Lawton Stokes is an attorney who with his wife Kristin, also an attorney, operates real estate broker Achieve Realty. The Stokes also operate a real estate closing agency which is in the process of transition to the new world of residential real estate loan closings. This transition is not going to be easy, but Stokes says that it can be done.
Q: How has the title insurance business changed in recent years?
1. Pillar No 1: Establish and maintain current license(s) as required to conduct the business of title insurance and settlement services. [Easy.]
2. Pillar No. 2: Adopt and maintain appropriate written procedures and controls for escrow trust accounts allowing for electronic verification of reconciliation. [This should be easy if you currently use title insurance software that creates settlement statements and also handles the accounting function. These companies are all adapting to help their customers meet this requirement. If you don’t have software that does this, you’ll have to obtain it.]
3. Pillar No. 3: Adopt and maintain a written privacy and information security program to protect non-public Personal Information as required by local, state and federal law. [This is a challenge for offices that are not “compartmentalized.” If the public and/or your cleaning staff can access your files, regardless of the time of day, you have to modify your office layout. If you work from home and see no clients at home and conduct your closings away from home, you’re okay as long as you don’t have a cleaning person at your house. If you work from an office, you’ll have to keep the files locked away when you’re not working on them. Furthermore, you’re going to have to encrypt your email. And while you’re at it, encrypt your desk top and your server too.]

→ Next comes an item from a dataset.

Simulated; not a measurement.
{"material": "Fd-3m HfMo₂(100) on Pnma Ni₂Ge(100)", "family": "joints between two conductors", "design": {"substrate": "Ni2Ge", "film": "HfMo2", "fit": 1}, "method": "One abrupt interface between two stoichiometric slabs in vacuum, at 0 K, with the film strained to the substrate. Indices are on the axes of each space group's standard setting. Each crystal was relaxed beforehand in r²SCAN+rVV10 in VASP. The learned potential PET-MAD ranked its faces and endings, and with D3 chose the arrangement, and but for magnetic metals and some other magnets set the film's thinning and inner displacements and each slab's far face, which DFT holds as they are. r²SCAN+rVV10 in our DFT code (PAW, 480 eV, dipole correction) relaxed up to 6 Å on each side of the interface, and the same atoms of each slab alone, for up to three pairs of endings. The values are those of the pair with the highest work of separation less the cost of its two cuts, which is the potential's less what the bare slabs gain in DFT.", "check_against_measurements": {"summary": "The works were compared with published values for 30 pairs. The 6 pairs of solid elements, whose values rest on estimated surface energies, were 0.27 J/m² off (root mean square), but the 24 of a metal on a carbide, nitride or boride, mostly measured as liquid drops and then raised by 28% (the median by which the solid metals' calculated surface energies exceed their liquids' measured surface tensions), were 1.3 J/m² too high on average, and their differences hardly beat predicting none (1.15 against 1.26 J/m²). The work functions of 41 faces, nearly all of elements, were 0.31 eV off, and 0.11 eV too low on average. Works between other compounds, and the distance, are unchecked. About a fifth of the library was added after this comparison: most of its magnets, ordered alloys and semimetals, every crystal of over 24 atoms, and those with Pr, Nd or a noble gas.", "properties": {"work of separation": {"bar": "missed, with an error in a change of 1.18 J/m², against a bar of 0.45 and 1.44 for predicting no change", "least_change_taken_as_resolved": "1.45 J/m²"}, "contact potential": {"bar": "missed, with an error in a change of 0.41 eV, against a bar of 0.30 and 0.82 for predicting no change", "least_change_taken_as_resolved": "0.45 eV"}}}, "warnings": ["Nothing tests how far the two crystals would react in time, or whether this interface could be grown. Other faces, endings or oxygen contents can give very different values."], "caution": "Some of these results are doubtful; see the notes after them.", "substrate": {"formula": "Ni2Ge", "space_group": "Pnma", "lattice_lengths_A": [5.055, 3.787, 7.165], "face": "(100)", "cells_in_the_ending": 1, "outer_planes_before_relaxing": "Ni, NiGe at 0.7 Å, NiGe at 1.3 Å, Ni at 2.1 Å", "on_the_relaxed_bare_face": "each element's outermost atom lies at a depth of 0.0 Å for Ni and 0.4 Å for Ge", "bare_work_function_eV": 4.84}, "film": {"formula": "HfMo2", "space_group": "Fd-3m", "lattice_lengths_A": [7.535, 7.535, 7.535], "face": "(100)", "cells_in_the_ending": 1, "outer_planes_before_relaxing": "Hf, Mo₂ at 0.9 Å, Hf at 1.9 Å, Mo₂ at 2.8 Å", "on_the_relaxed_bare_face": "each element's outermost atom lies at a depth of 0.0 Å for Hf and 0.7 Å for Mo", "note": "The lattice lengths are the unstrained crystal's, and the bare levels the strained film's.", "bare_work_function_eV": 3.84}, "fit": "2 cells of HfMo₂(100) on 2 of Ni₂Ge(100), with [010] along [001], in 54.3 Å² and 102 atoms; the film is strained by +0.5% and −4.9% in the plane and +2.5% along its normal", "values": {"work_of_separation_J_per_m2": 4.32, "shortest_distance_across_A": 2.56, "contact_potential_eV": -0.99}, "standard_errors": {"work_of_separation_J_per_m2": 0.12, "contact_potential_eV": 0.14, "shortest_distance_across_A": 0.09}, "definitions": {"work_of_separation_J_per_m2": "The energy to part the interface into two relaxed slabs, with the film still strained.", "shortest_distance_across_A": "The shortest distance between an atom of the substrate and one of the film.", "contact_potential_eV": "The film's work function less the substrate's, on the bare faces that join.", "standard_errors": "Rough allowances for tied endings, a field in a slab, charge in r²SCAN's bands or a semimetal's gap on the k-mesh. They aren't statistical, and leave out the method's own error."}, "search": ["the learned potential PET-MAD, with D3's dispersion, relaxed 32 placings of 3 pairs of endings, and has a work of separation of 4.27 J/m² for this one", "Ni₂Ge ends, before relaxing and in one cell of its face, in Ni, NiGe at 0.7 Å, NiGe at 1.3 Å, Ni at 2.1 Å", "HfMo₂ ends, before relaxing and in one cell of its face, in Hf, Mo₂ at 0.9 Å, Hf at 1.9 Å, Mo₂ at 2.8 Å"], "other_endings": ["in the same DFT with HfMo₂ ending in Mo₂, Hf at 0.9 Å, Mo₂ at 1.9 Å, Hf at 2.8 Å, which ranks 0.06 J/m² behind: contact potential −1.06 eV and work of separation 4.27 J/m², with a bare work function of 3.78 eV for HfMo₂ and Mo–Ni nearest across (its joined cell's furthest atom, of Ni, moved 1.96 Å; less sure, for a rearranged joined cell)", "in the same DFT with HfMo₂ ending in Mo, Hf at 0.9 Å, Mo₂ at 1.9 Å, Hf at 2.8 Å (the cut goes through a plane of Mo₂, and leaves it partly filled, with Mo), which ranks 0.08 J/m² behind: contact potential −1.27 eV and work of separation 4.56 J/m², with a bare work function of 3.56 eV for HfMo₂ and Mo–Ni nearest across (its joined cell's furthest atom, of Ni, moved 2.23 Å; less sure, for a rearranged joined cell)", "another pair of endings ties with the first, in this ranking or in the potential's alone, so its values could have come first"], "bonding": "shortest distance across 2.56 Å (Mo–Ge, the film's atom first); contacts within 1.17 times their covalent radii and 0.7 Å of both atoms' shortest: Mo–Ge 9.2 per nm² at 2.56–2.82 Å, Hf–Ni 16.6 per nm² at 2.56–3.16 Å, Mo–Ni 14.7 per nm² at 2.57–3.25 Å, Hf–Ge 9.2 per nm² at 2.70–3.25 Å", "structure": {"cell_A": [[0.0, 7.165, 0.0], [-7.573, 0.0, 0.0], [0.0, 0.0, 38.4]], "symbols": "Ni Ni Ge Ge Ni Ni Ni Ni Ge Ge Ni Ni Ni Ni Ge Ge Ni Ni Ni Ni Ge Ge Ni Ni Ni Ni Ge Ge Ni Ni Ni Ni Ge Ge Ni Ni Ni Ni Ge Ge Ni Ni Ni Ni Ge Ge Ni Ni Ni Ni Ge Ge Ni Ni Ni Ni Ge Ge Ni Ni Mo Mo Hf Mo Mo Hf Mo Mo Hf Mo Mo Hf Mo Mo Hf Mo Mo Hf Mo Mo Hf Mo Mo Hf Mo Mo Hf Mo Mo Hf Mo Mo Hf Mo Mo Hf Mo Mo Hf Mo Mo Hf", "substrate_atoms": 60, "positions_from_the_learned_potential_A": [[-2.84, 4.96, 6.69], [-2.84, 0.34, 7.36], [-2.84, 2.66, 7.16], [-0.94, 6.24, 7.15], [-0.94, 3.95, 7.9], [-0.94, 1.53, 8.48], [-2.84, 5.56, 9.02], [-2.84, 3.07, 9.56], [-2.84, 0.72, 9.73], [-0.94, 4.36, 10.17], [-0.94, 6.69, 10.39], [-0.95, 2.03, 11.02], [-2.84, 5.1, 11.49], [-2.84, 0.43, 12.1], [-2.84, 2.77, 12.3], [-0.95, 6.35, 12.7], [-0.95, 4.01, 12.89], [-0.9, 1.49, 13.54], [-2.86, 5.64, 14.0], [-2.84, 3.16, 14.56], [-2.92, 0.74, 14.71], [-0.96, 4.36, 15.22], [-0.98, 6.7, 15.42], [-1.01, 2.02, 15.96], [-2.87, 5.06, 16.52], [-2.75, 0.54, 17.0], [-2.95, 2.7, 17.82], [-1.22, 6.14, 17.83], [-0.99, 3.83, 17.64], [-1.05, 1.57, 18.77], [-6.63, 4.96, 6.69], [-6.62, 0.34, 7.36], [-6.62, 2.66, 7.16], [-4.73, 6.24, 7.15], [-4.73, 3.95, 7.9], [-4.73, 1.53, 8.48], [-6.62, 5.56, 9.02], [-6.63, 3.07, 9.56], [-6.62, 0.72, 9.73], [-4.73, 4.36, 10.17], [-4.73, 6.69, 10.39], [-4.73, 2.03, 11.02], [-6.63, 5.1, 11.49], [-6.63, 0.43, 12.1], [-6.63, 2.77, 12.3], [-4.73, 6.35, 12.7], [-4.73, 4.01, 12.89], [-4.79, 1.52, 13.48], [-6.61, 5.65, 14.03], [-6.59, 3.12, 14.63], [-6.52, 0.71, 14.98], [-4.74, 4.5, 15.27], [-4.83, 6.68, 16.3], [-4.56, 2.08, 15.89], [-6.69, 5.11, 16.6], [-7.06, 0.46, 17.3], [-6.55, 2.78, 17.02], [-5.72, 6.24, 18.57], [-4.64, 4.26, 18.25], [-4.98, 1.51, 18.2], [-4.28, 6.23, 31.71], [-2.04, 0.97, 31.69], [-6.94, 0.02, 30.79], [-4.11, 0.9, 29.9], [-2.2, 6.29, 29.9], [-5.05, 5.39, 28.92], [-4.1, 2.7, 27.96], [-6.0, 0.91, 27.97], [-3.16, 0.02, 27.0], [-4.1, 4.49, 26.05], [-6.0, 6.28, 26.05], [-5.05, 1.8, 25.08], [-4.1, 6.27, 24.12], [-2.21, 0.9, 24.15], [-6.95, 0.01, 23.19], [-4.1, 0.88, 22.25], [-2.21, 6.23, 22.18], [-5.03, 5.38, 21.25], [-4.04, 2.72, 20.35], [-6.1, 0.9, 20.38], [-3.19, 0.03, 19.51], [-0.49, 2.64, 31.71], [-5.83, 4.55, 31.69], [-3.16, 3.6, 30.79], [-0.32, 4.49, 29.9], [-5.99, 2.71, 29.9], [-1.26, 1.81, 28.92], [-0.31, 6.28, 27.96], [-2.22, 4.49, 27.97], [-6.94, 3.6, 27.0], [-0.32, 0.91, 26.05], [-2.21, 2.7, 26.05], [-1.26, 5.39, 25.08], [-0.32, 2.71, 24.15], [-5.99, 4.5, 24.13], [-3.15, 3.6, 23.18], [-0.34, 4.51, 22.21], [-6.0, 2.71, 22.26], [-1.28, 1.83, 21.36], [-0.33, 6.33, 20.25], [-2.24, 4.41, 20.02], [-6.89, 3.6, 19.58]], "relaxed_positions_A": [[-2.84, 4.96, 6.69], [-2.84, 0.34, 7.36], [-2.84, 2.66, 7.16], [-0.94, 6.24, 7.15], [-0.94, 3.95, 7.9], [-0.94, 1.53, 8.48], [-2.84, 5.56, 9.02], [-2.84, 3.07, 9.56], [-2.84, 0.72, 9.73], [-0.94, 4.36, 10.17], [-0.94, 6.69, 10.39], [-0.95, 2.03, 11.02], [-2.84, 5.1, 11.49], [-2.84, 0.43, 12.1], [-2.84, 2.77, 12.3], [-0.95, 6.35, 12.7], [-0.95, 4.01, 12.89], [-0.89, 1.48, 13.58], [-2.87, 5.71, 14.04], [-2.83, 3.2, 14.54], [-2.9, 0.81, 14.76], [-0.98, 4.41, 15.25], [-0.98, 6.75, 15.45], [-1.04, 2.14, 16.04], [-2.89, 5.05, 16.6], [-2.82, 0.58, 17.04], [-2.89, 2.75, 17.83], [-1.19, 6.28, 17.78], [-0.92, 3.96, 17.77], [-1.04, 1.52, 18.79], [-6.63, 4.96, 6.69], [-6.62, 0.34, 7.36], [-6.62, 2.66, 7.16], [-4.73, 6.24, 7.15], [-4.73, 3.95, 7.9], [-4.73, 1.53, 8.48], [-6.62, 5.56, 9.02], [-6.63, 3.07, 9.56], [-6.62, 0.72, 9.73], [-4.73, 4.36, 10.17], [-4.73, 6.69, 10.39], [-4.73, 2.03, 11.02], [-6.63, 5.1, 11.49], [-6.63, 0.43, 12.1], [-6.63, 2.77, 12.3], [-4.73, 6.35, 12.7], [-4.73, 4.01, 12.89], [-4.79, 1.5, 13.51], [-6.61, 5.71, 14.04], [-6.61, 3.18, 14.63], [-6.56, 0.79, 14.96], [-4.72, 4.5, 15.26], [-4.8, 6.73, 16.05], [-4.54, 2.17, 15.92], [-6.64, 5.14, 16.59], [-6.96, 0.47, 17.27], [-6.52, 2.8, 17.07], [-5.66, 6.21, 18.53], [-4.66, 4.19, 18.36], [-4.91, 1.5, 18.24], [-4.29, 6.1, 31.81], [-2.05, 0.84, 31.79], [-6.95, -0.11, 30.89], [-4.12, 0.78, 30.0], [-2.21, 6.16, 30.0], [-5.06, 5.26, 29.02], [-4.11, 2.57, 28.07], [-6.01, 0.79, 28.07], [-3.16, -0.11, 27.11], [-4.11, 4.36, 26.15], [-6.01, 6.15, 26.15], [-5.06, 1.68, 25.18], [-4.1, 6.15, 24.2], [-2.22, 0.77, 24.21], [-6.96, -0.12, 23.23], [-4.11, 0.77, 22.29], [-2.2, 6.11, 22.23], [-5.04, 5.26, 21.31], [-4.02, 2.59, 20.38], [-6.11, 0.74, 20.39], [-3.19, -0.11, 19.53], [-0.5, 2.52, 31.81], [-5.84, 4.42, 31.79], [-3.16, 3.47, 30.89], [-0.33, 4.36, 30.0], [-6.0, 2.58, 30.0], [-1.27, 1.68, 29.02], [-0.32, 6.15, 28.07], [-2.22, 4.37, 28.07], [-6.95, 3.47, 27.11], [-0.32, 0.78, 26.15], [-2.22, 2.57, 26.15], [-1.27, 5.26, 25.18], [-0.33, 2.58, 24.22], [-6.0, 4.37, 24.22], [-3.16, 3.48, 23.24], [-0.34, 4.39, 22.27], [-5.99, 2.57, 22.32], [-1.28, 1.69, 21.42], [-0.35, 6.15, 20.22], [-2.24, 4.29, 20.1], [-6.86, 3.42, 19.68]], "largest_force_eV_per_A": 0.034}, "notes_on_the_results": {"warnings": ["The joined cell has rearranged, moving an atom of Ge in Ni₂Ge by 1.2 Å, and another search could end elsewhere."]}, "run_times": ["structure search with the learned potential PET-MAD and D3 (102 atoms): 251 s on 16 vCPUs (AMD EPYC).", "r²SCAN+rVV10 relaxation of a slab in our DFT code, 7 runs (42 to 102 atoms): 63 to 301 s each on 16 vCPUs (AMD EPYC, Intel Xeon).", "r²SCAN+rVV10 single point of a slab in our DFT code, 7 runs (42 to 102 atoms): 65 to 452 s each on 16 vCPUs (AMD EPYC)."]}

4. Pillar No. 4: Adopt standard real estate settlement procedures and policies that help ensure compliance with federal and state consumer financial laws as applicable to the settlement process. [You probably already have these procedures in place. Formalize them.]
5. Pillar No. 5: Adopt and maintain written procedures related to title policy production, delivery, reporting, and premium remittance. [Imagine recording, issuing your title policy and remitting within a maximum of 30-60 days.]
6. Pillar No. 6: Maintain appropriate professional liability insurance and fidelity coverage. [You should already have this.]
7. Pillar No. 7: Adopt and maintain written procedures for resolving consumer complaints. [Easy.]